He was not like Party leaders that came before him. This leader of the Conservative Party was modern, dynamic and forward looking. There were a number of policy priorities that he wanted to push to realise his modernising vision, and the environment was one of them.
Conservatives, he reasoned, were natural stewards of the environment, keen to conserve its vitality and pass its benefits and beauty on to future generations.
He faced grumbles from some and protest from others, but he pressed on, confident that prioritising this issue was not just good for his Party, but good for Britain.
That was in 1876 and the Conservative Party leader was Benjamin Disraeli. The River Pollution Prevention Act, which his government put into law that year to prevent the dumping of raw sewage into Britain’s rivers, proved seminal, going on to influence environmental legislation well into the 20th century.
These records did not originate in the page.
First-principles data

Crystal & Symmetry & System & Method & Result \\
\hline
AsAuCs$_{2}$ & Cmcm, orthorhombic & - & HSE & formation enthalpy -0.54 eV atom⁻¹ \\
Al$_{2}$Ga$_{3}$N$_{6}$Sc & R3, rhombohedral & - & r²SCAN50 & calculated widest gap in the density of states around E$_{F}$ 6.906 eV; calculated energy separation between the highest filled and lowest empty states 6.906 eV \\
Hf$_{3}$S$_{5}$Te & P31m, trigonal & sheet, thickness 1 layer & r²SCAN & E$_{vac}$ − E$_{VBM}$ 6.13 eV \\
AgAl$_{6}$Cu$_{3}$ & P3m1, trigonal & Al-site Pb (site 2 of 6), on 1 of 18 sublattice sites & HSE & DOS near E$_{F}$ (about ±0.4 eV) 0.256 states/eV per atom \\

The greening of the Conservative Party under David Cameron in the 21st Century is neither a recent conversion nor a simple re-branding exercise. It is a philosophical homecoming. Tories have a long and proud history of environmental preservation, going back to Edmund Burke’s 18th Century views on generational stewardship.
It was a Conservative government that rid London of pea-soup smog with the Clean Air Act. It was the Tories who introduced the Green Belt across England to preserve our countryside in the 1950s. It was Margaret Thatcher who was the first international leader to speak to the UN General Assembly on the dangers of climate change.